Ghetto irony number 1: He was just turning his life around.
Mom of 4 murdered children: ‘We need tougher gun laws’
BY MITCH DUDEK AND FRANK MAIN Staff Reporters January 27, 2013 10:02PM
After losing a daughter and two sons to gun violence, Shirley Chambers prayed and dreamed her only surviving child would grow to be an old man.
But on Sunday evening, a day after her 34-year-old son, Ronnie, was shot and killed, she was coming to the awful realization that she would need to buy another set of flowers on her regular visits to see her children at Burr Oak Cemetery.
“I’d pray for God to protect Ronnie and keep him safe day and night,” said Shirley Chambers, a cashier at a downtown Portillo’s eatery who recently took her son into her apartment on the Near North Side because he was having financial troubles.
Ronnie Chambers was the manager of aspiring rapper YK, short for Yung Killa. On Dec. 17, they were featured on an episode of “The Ricki Lake Show.”
He told the TV host that his siblings’ murders — and his own long arrest record — prompted him to “do something different.”
His mother said Sunday her son was following through on that pledge and turning his life around, but she was concerned about his association with YK.
“I really started to worry about Ronnie when he got involved with this rapper, because I saw what happened on TV with that rapper on the South Side getting killed,” said Shirley Chambers, 54, referring to the September shooting death of rapper Joseph ‘Lil JoJo’ Coleman.
Ronnie Chambers was shot about 2:15 a.m. in the 1100 block of South Mozart after attending a downtown “listening party” for YK.
Ronnie Chambers was in a van after dropping off a friend’s son when someone opened fire, hitting Ronnie Chambers in the head and wounding another man in the van.
“He didn’t have no beef with nobody,” Shirley Chambers said. “We need tougher gun laws, where people will know they will be in prison for a long time if they choose to pick up a gun and take a life.”
Ronnie Chambers’ friend, Nicole Smith, said her son was safely in the home when they heard the gunfire.
“I told everybody to get down on the floor,” Smith said.
She said people called 911 and waited for an ambulance while they tried to comfort Ronnie Chambers, whose nickname was Scooby.
“We kept saying, ‘Breathe for us, Scoob,’ ” she said.
Smith said she thinks someone followed Ronnie Chambers from the downtown party to “get him.”
Shirley Chambers raised her four children in the Cabrini-Green public housing complex on the North Side.
Her 23-year-old son, Jerome, was shot to death outside a Cabrini-Green building in 2000. Two months earlier, a 13-year-old boy gunned down her 15-year-old daughter, LaToya, nearby.

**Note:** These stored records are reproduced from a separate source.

revPBE gives ordered Sc0.5In0.5N [Pmmm, #47] (remark: doubtful) a mh* (harmonic average over directions) of 0.554 m₀.
rev-vdW-DF2 predicts that HfPtS4 [P2/m, #10] has a mh* (harmonic average over directions) of 0.590 m₀.
As measured, CdTe (F-43m) has a volume of 34.01 Å³/atom (diffraction). PBEsol gives cinnabar CdTe [P3_121, #152] a volume of 30.1 A^3/atom.
GFN1-xTB (tight binding) predicts that As2In4NP [Pm, #6] (+1.2% uniaxial strain along [010]) has an energy relative to the unstrained structure of 0.668 meV/atom and a uniaxial stress (tension positive) of 0.728 GPa.
PBEsol predicts that a sheet of AsNbSe4 has a lattice parameter a of 3.450 Å, a length of lattice vector b of 6.320 Å, an average nearest-neighbour interatomic distance of 2.527 Å and a vertical height h between the lowest and highest atoms of 3.413 Å.
PBE gives Ce2S2Te [P-3m1] (remark: without LO-TO splitting) a highest Γ-point phonon frequency of 250 1/cm.
PBEsol gives Li12MoN8Re [P-4m2, #115] a formation energy from the elements of -0.74 eV/atom.
HSE06 predicts that Be3HgO4 [I-42m] has a theoretical band gap Eg of 3.10 eV.
PBEsol gives Ag2Ge2O3 [R-3m, #166] (at 6 GPa) (remark: doubtful) a theoretical band gap Eg of 0.68 eV.
r²SCAN predicts that As3PS12Zr2 [Pm, #6] has a lattice parameter a of 6.995 Å, a length of lattice vector b of 9.656 Å, a cell parameter along the c axis of 7.190 Å, a D_calc of 2.815 g/cc, an average nearest-neighbour interatomic distance of 2.165 Å and a conventional unit-cell parameter β of 91.80 °.
PBE gives Br2Li4Se2Sr [P4/mmm, #123] (+1.5% uniaxial strain along [110]) a lattice parameter a of 4.583 Å, a cell parameter along the c axis of 11.27 Å, a D_calc of 3.040 g/cc, an average nearest-neighbour interatomic distance of 2.649 Å, a distance from bromine to the closest atom in its first coordination shell of 2.878 Å and a longest Br bond length in the first coordination shell of 3.269 Å.
Measurements on Mg0.25Zn0.75O (alloy, P63mc) find a band gap of 3.83 eV (film, optical absorption). PBE predicts that ordered Mg0.25Zn0.75O [P3m1, #156] (-1% uniaxial strain along [0001]) has a theoretical direct band gap of 1.159 eV.
PBEsol gives CaMnBi2 [P4/nmm] (remark: not the ground state) a net spin moment of 0.90 μB/atom.
PBE predicts that Bi5CrSc10 [I422, #97] has a largest local spin magnetic moment μ_spin of 2.500 μB.
vdW-DF-cx gives GeSc4Te7 [P-3m1, #164] a formation energy from the elements of -1.05 eV/atom.
PBEsol predicts that CdGa2Li [P2/m, #10] has a volume of 17.4 A^3/atom.
PBEsol gives AsClMg2 [R3m, #160] (+3% biaxial strain in the (0001) plane) a volume of 26.2 A^3/atom.
PET-OMat-S (machine-learned potential) predicts that LaPdCu4 [R3m] has a volume of 16.3 A^3/atom.
MACE-MPA-0 (machine-learned potential) gives Ta4NbV3C4 [Pm] a formation energy from the elements of -0.55 eV/atom.
PBEsol predicts that cubic SZn (-3.6% biaxial strain in the (001) plane, other dimensions held) has an average nearest-neighbour interatomic distance of 2.265 Å, a distance from zinc to the closest atom in its first coordination shell of 2.265 Å and a longest Zn bond length in the first coordination shell of 2.265 Å.
PBEsol gives ordered Hg0.5Zn0.5S [P3m1, #156] (-3% uniaxial strain along [11-20]) a lattice parameter a of 3.958 Å, a cell parameter along the c axis of 6.619 Å, a D_calc of 6.244 g/cc, an average nearest-neighbour interatomic distance of 2.368 Å, a distance from zinc to the closest atom in its first coordination shell of 2.306 Å and a longest Zn bond length in the first coordination shell of 2.387 Å.
PBEsol predicts that Co3Pt2Cu3 [P4mm] has a volume of 12.1 A^3/atom.
r²SCAN predicts that HfO8TiZr2 [Cm, #8] (-1.2% uniaxial strain along [100]) has a volume of 13.5 A^3/atom.
optB88-vdW predicts that SrMg2 [I4/mmm] has a density of states N(E) averaged over approximately EF ± 0.4 eV of 0.691 states/eV per atom.
PET-OMat-S (machine-learned potential) predicts that Cd2HgTe3 [Imm2] has a volume of 36.6 A^3/atom.
PBE+U predicts that CoLa4O7 [C2/m, #12] has a net spin moment of 0.00 μB/atom.
mBJ predicts that MgZn2Te3 [Imm2] (+2% biaxial strain in the (001) plane) has an electron band mass of 0.19 m₀.
PBE gives B2CSe [P3m1] a theoretical direct band gap of 3.304 eV.
Measurements on TiSi (Pnma) find a = 6.55, b = 3.64, c = 4.99 Å (published cell of synthetic TiSi, on the paper's own axes). Measurements on unstrained TiSi (FeB type, Pnma) find a density of 4.34 g/cm³. LDA gives FeB-type TiSi [Pnma] (-3.6% uniaxial strain along [100]) a lattice parameter a of 6.179 Å, a length of lattice vector b of 3.646 Å, a cell parameter along the c axis of 4.962 Å, a D_calc of 4.512 g/cc, an average nearest-neighbour interatomic distance of 2.456 Å and a distance from titanium to the closest atom in its first coordination shell of 2.525 Å.
MACE-MPA-0 (machine-learned potential) predicts that LiNbO3-type MgO3Si (+3% uniaxial strain along [0001], other dimensions held) has an energy relative to the unstrained structure of 8.337 meV/atom and a uniaxial stress (tension positive) of 9.955 GPa.
PBEsol predicts that AlCNbTi [P-6m2, #187] (+2% uniaxial strain along [0001]) has an average strain perpendicular to the loading direction of -0.412 %.
RPBE predicts that Al8Cu2RhTi [P422, #89] (remark: doubtful: it includes the strain energy of another functional's geometry) has a formation energy from the elements of -0.18 eV/atom.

Simulation summary

Within PBEsol, CuSO4 [Pmn21] is found to have a formation energy of -1.1 eV/atom. When CuSO4 (chalcocyanite, Pnma) is measured, the formation enthalpy is -771.4 kJ/mol (298.15 K). orthorhombic Ba1 O6 Pb1 Zr2 [Pmm2, orthorhombic] was studied in PBEsol (remark: doubtful: it includes the strain energy of another functional's geometry), where its formation energy equals -3.0 eV/atom. Within PBE, Ba3ZnP2Te [P4/mmm] is found to have a formation energy of -1.1 eV/atom. tetragonal Hg1 K1 Na1 Te2 [P4̄m2, tetragonal] was studied in PBEsol, where its formation energy equals -0.4 eV/atom. tetragonal Ge4 S1 Se3 [P4/mmm, tetragonal] was studied in PBE, where its formation energy equals -0.2 eV/atom. trigonal In1 N1 O4 [P3₁21, trigonal] was studied in MACE-MPA-0 (machine-learned potential), where its formation energy equals -0.6 eV/atom. monoclinic Ag2 In2 Si1 [Cm, monoclinic] was studied in LDA, where its formation energy equals 0.2 eV/atom. tetragonal Ba1 Ge1 Ni2 Si1 [I4mm, tetragonal] was studied in PBE, where its formation energy equals -0.5 eV/atom. monoclinic Cr1 Mo1 Si2 [P2₁, monoclinic] was studied in RPBE, where its formation energy equals -0.3 eV/atom. Within PBE, rhombohedral Ag1 F2 Na1 [R3̄m, rhombohedral] (remark: doubtful: it includes the strain energy of another functional's geometry) is found to have a formation energy of -1.8 eV/atom. Within RPBE+D3, β-Ge₃N₄ (remark: doubtful: it includes the strain energy of another functional's geometry) is found to have a formation energy of 0.1 eV/atom. In the lab, Ge3N4 (phase not stated) shows a formation enthalpy of -61.9 kJ/mol, or -0.0917 eV/atom (298 K). A 2D form of Nb1 Te2 was studied in r2SCAN (remark: doubtful: it includes the strain energy of another functional's geometry), where its formation energy equals -0.5 eV/atom. ScCuOTe [Pmm2] was studied in PBE, where its formation energy equals -1.4 eV/atom. monoclinic Co3 Ge1 Pt1 Si3 [Pm, monoclinic] was studied in MACE-MPA-0 (machine-learned potential), where its formation energy equals -0.5 eV/atom. Within PW91, TiSiO4 [Cmmm] is found to have a formation energy of -2.8 eV/atom. trigonal C2 Ge1 Sn1 V2 [P3m1, trigonal] was studied in LDA, where its formation energy equals 0.5 eV/atom. GeSb2Se2Te2 [R3m] was studied in PBEsol, where its formation energy equals 0.0 eV/atom. Within revPBE, rhombohedral Li1 Nb1 O6 Rb1 Ta1 [R3m, rhombohedral] is found to have a formation energy of -2.3 eV/atom. Within PBE, monoclinic Ge1 Ni1 Pd1 Si1 [Pm, monoclinic] is found to have a formation energy of -0.4 eV/atom. Rb2LiOs2O6 [R-3] was studied in SevenNet-l3i5 (machine-learned potential), where its formation energy equals -1.2 eV/atom. Within PET-OMAD-S (machine-learned potential), monoclinic B5 In1 N4 P2 [Cm, monoclinic] (remark: doubtful: it includes the strain energy of another functional's geometry) is found to have a formation energy of -0.2 eV/atom. tetragonal O6 Sn1 Sr2 Ti1 [I4/m, tetragonal] was studied in r2SCAN (remark: doubtful: it includes the strain energy of another functional's geometry), where its formation energy equals -3.0 eV/atom. rhombohedral In1 O3 Sc1 [R32, rhombohedral] was studied in PBEsol, where its formation energy equals -2.6 eV/atom. monoclinic Lu1 O8 Ta2 Y1 [C2, monoclinic] was studied in PBEsol (remark: doubtful: it includes the strain energy of another functional's geometry), where its formation energy equals -3.3 eV/atom. Sn3Si5 [C2/c] was studied in PBE, where its formation energy equals 0.1 eV/atom. Within rev-vdW-DF2, MgCdGe2O4 [P4mm] is found to have a formation energy of -1.5 eV/atom. tetragonal F4 Fe1 Li2 [P4₁22, tetragonal] was studied in PBE+U, where its formation energy equals -2.9 eV/atom. tetragonal Cd1 Hg1 Se1 Te1 [P4/mmm, tetragonal] was studied in LDA, where its formation energy equals -0.2 eV/atom. trigonal Ag2 Au1 Cl3 [P3̄m1, trigonal] was studied in LDA (remark: doubtful: it includes the strain energy of another functional's geometry), where its formation energy equals -0.3 eV/atom. Within r2SCAN, monoclinic Si6 Ta1 Ti1 V1 [P2, monoclinic] is found to have a formation energy of -0.5 eV/atom. In3Au [Fm-3m] was studied in PET-OMat-S (machine-learned potential), where its formation energy equals 0.0 eV/atom. Within PET-OMat-S (machine-learned potential), cubic GeS [Fm3̄m, cubic] (remark: doubtful: it includes the strain energy of another functional's geometry) is found to have a formation energy of -0.2 eV/atom. In the lab, GeS (Pnma) shows a formation enthalpy of -69 kJ/mol, or -0.358 eV/atom (298 K).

First-principles data

1. lithium tantalate (LiTaO3) (Cmcm, #63), F-on-O substitution (next to 2 Li and 1 Ta), dopant: F, 8.33%: DFT-PBEsol a 6.451 angstrom, lattice constant b 7.868 angstrom, c lattice constant 5.599 angstrom, doped-site bond distance d_avg, averaged over the 3 nearest neighbours 2.185 angstrom, change in cell volume per atom 1.672 %
2. Si2GeN4 (P21/m, #11), neutral missing N atom (site 4 of 4), 28-atom cell, μi = μi(pure element): DFT-PBEsol (remark: doubtful: it includes the strain energy of another functional's geometry) formation energy E_f 5.35 eV
3. MgZnO2 (magnesium zinc oxide) (P4/mmm, #123), -0.75% biaxial strain in the (001) plane: HSEsol theoretical largest spacing between adjacent energy levels near the Fermi level 3.449 eV, theoretical HOMO-LUMO energy gap ΔEHL 3.449 eV [experiment: Mg0.5Zn0.5O (alloy): band gap = 4.5 eV (film, metastable solid solution)]
4. AlInGa6N8 (aluminum indium gallium nitride) (P1, #1): GFN1-xTB (tight binding) mixing energy relative to InGa3N4 and AlGa3N4 in the Cm structure -11.36 meV per atom
5. 1T-hafnium disulfide, two-dimensional (2D) nanosheet, number of layers: 3: r2SCAN+D3(BJ) cleavage energy Ecl 0.35 J/m2
6. ZrTiSi4 (Amm2), neutral Ti vacancy, 30-atom cell, from the pure elements: PET-OMAD-S (machine-learned potential) formation energy E_f 3.07 eV
7. Pt2SSe3 (Pm), In substituting for Pt (next to 2 S and 4 Se), 12.5% In: PBE+D3(BJ) a 4.904 angstrom, lattice constant b 3.753 angstrom, c lattice constant 6.471 angstrom, doped-site bond distance d_avg, averaged over the 6 nearest neighbours 2.671 angstrom, change in cell volume per atom 3.450 %
8. Cd2Zn3S3Se2 (R3m): DFT (LDA) lowest Γ-point phonon frequency excluding acoustic modes (imaginary reported as negative) 31.05 cm⁻¹
9. Ba2SO (P4/mmm, #123): MACE-MPA-0 (machine-learned potential) (remark: doubtful: the cell and its end members may not have kept one structure) mixing energy relative to BaO and BaS in the Fm-3m structure 185.7 meV per atom
10. WMoSSe3 (P3m1, #156), Sb-on-Mo substitution, 1/4 substitution: PBE+D3(BJ) total spin moment ms of the cell 0.998 μ_B, highest spin moment of any atom 0.227 μ_B
11. SnSi3C2Ge2 (Pm, #6), P-on-C substitution (next to 3 Si and 1 Sn), dopant: P, 25%: DFT (LDA) density of states N(E) averaged over approximately EF ± 0.4 eV 0.135 states/eV per atom
12. InGaAlP3 (indium gallium aluminum phosphide) (Cm, #8), (010) surface, 4.0 Å thick film: WC (remark: doubtful: it includes the strain energy of another functional's geometry) γ_surf 0.70 J/m2
13. MgPbO2 (magnesium lead oxide) (P4mm, #99), neutral missing Mg atom (site 1 of 3), 24-atom cell, μi = μi(pure element): vdW-DF-cx (remark: doubtful: it includes the strain energy of another functional's geometry) formation energy E_f 7.00 eV
14. 3R-MoSe2 (R3m): PBE+D3(BJ) theoretical E_gap 0.72 eV [experiment: MoSe2 (R3m): optical gap = 1.54 eV (nanostructure, 1 layer, photoluminescence)]
15. CrMoCN (P3m1, #156): DFT-r2SCAN (remark: doubtful) density of states N(E) averaged over approximately EF ± 0.4 eV 0.467 states/eV per atom
16. TiCrC2 (titanium chromium carbide) (R-3m, #166), N-on-C substitution, 1/14 substitution: DFT-PBE (remark: doubtful) a 2.971 angstrom, c lattice constant 14.52 angstrom, doped-site bond distance d_avg, averaged over the 6 nearest neighbours 2.139 angstrom, change in cell volume per atom 0.550 %
17. TlGeI3 (Cmcm, #63), neutral Ge antisite on the I site (site 2 of 2), 30-atom cell, μi = μi(pure element): DFT-PBEsol (remark: doubtful: it includes the strain energy of another functional's geometry) formation energy E_f 3.36 eV
18. MgZn3O4 (magnesium zinc oxide) (I222, #23), N-on-O substitution, doped at 1 in 16, biaxially strained by -1.5% in the (100) plane: HSEsol (remark: doubtful) theoretical largest spacing between adjacent energy levels near the Fermi level 1.428 eV [experiment: MgZn3O4 (alloy, P63mc): band gap = 3.83 eV (film, optical absorption)]
19. Pb2SnS2Se (Cm), (010) surface, 8.5 Å film: DFT-PBE γ_surf 0.19 J/m2
20. cadmium indate (CdIn2O4) (I41/amd, #141), P-on-O substitution, 1/16 substitution: SevenNet-l3i5 (machine-learned potential) energy of substitution 3.89 eV
21. indium (In) (I-43m, #217), substitutional Mg dopant (site 1 of 4), 1/29 substitution: DFT (LDA) (remark: doubtful: it includes the strain energy of another functional's geometry) energy of substitution -0.11 eV
22. Al3InO6 (aluminum indium oxide) (R3, #146): DFT-r2SCAN effective mass of electrons 0.40 m_e
23. CdHgMgZnSe4 (Aem2): DFT-r2SCAN (remark: doubtful: it includes the strain energy of another functional's geometry) formation energy -0.82 eV per atom
24. MnAu2 intermetallic (I4/mmm, #139), (001) surface, 4.3 Å thick film: DFT-PBEsol average nearest-neighbor distance 2.761 angstrom, distance between the top and bottom atomic planes of the slab 2.857 angstrom, minimum distance between any two atoms 2.761 angstrom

Crystal; Space group; System; experimental value; Theory; Remark; Result
BaCu2TiSe4; P2/c, no. 13; -; -; r2SCAN, quasi-harmonic to first order; -; "direction-averaged linear expansion coefficient αL(300 K) computed with the r2SCAN functional 15.8 10⁻⁶/K; mean linear CTE (300–1000 K, r2SCAN) 16.2 10⁻⁶/K; r2SCAN-calculated mean Grüneisen constant at 300 K 1.18; r2SCAN thermal pressure coefficient at 300 K 1.72 MPa/K"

In 1995, a 16-year-old boy fatally shot her 18-year-old son, Carlos, on a sidewalk in the South Loop. They both attended Jones High School.
“I can’t take it any more. I need help,” Shirley Chambers said. “If anybody’s out there who knows what happened to my baby, they need to talk."Message to Shirley: Yo boy lil' Scooby wasn't turning his life around. Don't fool yourself. Have a good look at yourself in the mirror Shirley. You got four children shot dead. You think maybe your parenting skills had something to do with what has happened? And now you're calling for tougher gun laws? Tougher than the laws already on the books in Chicago? Your children were a victim of their own lifestyle and the violence that's become a major element of your community. Shirley, this isn't going to change until you accept some responsibility for your children's deaths. But yeah, you go ahead and keep blaming others.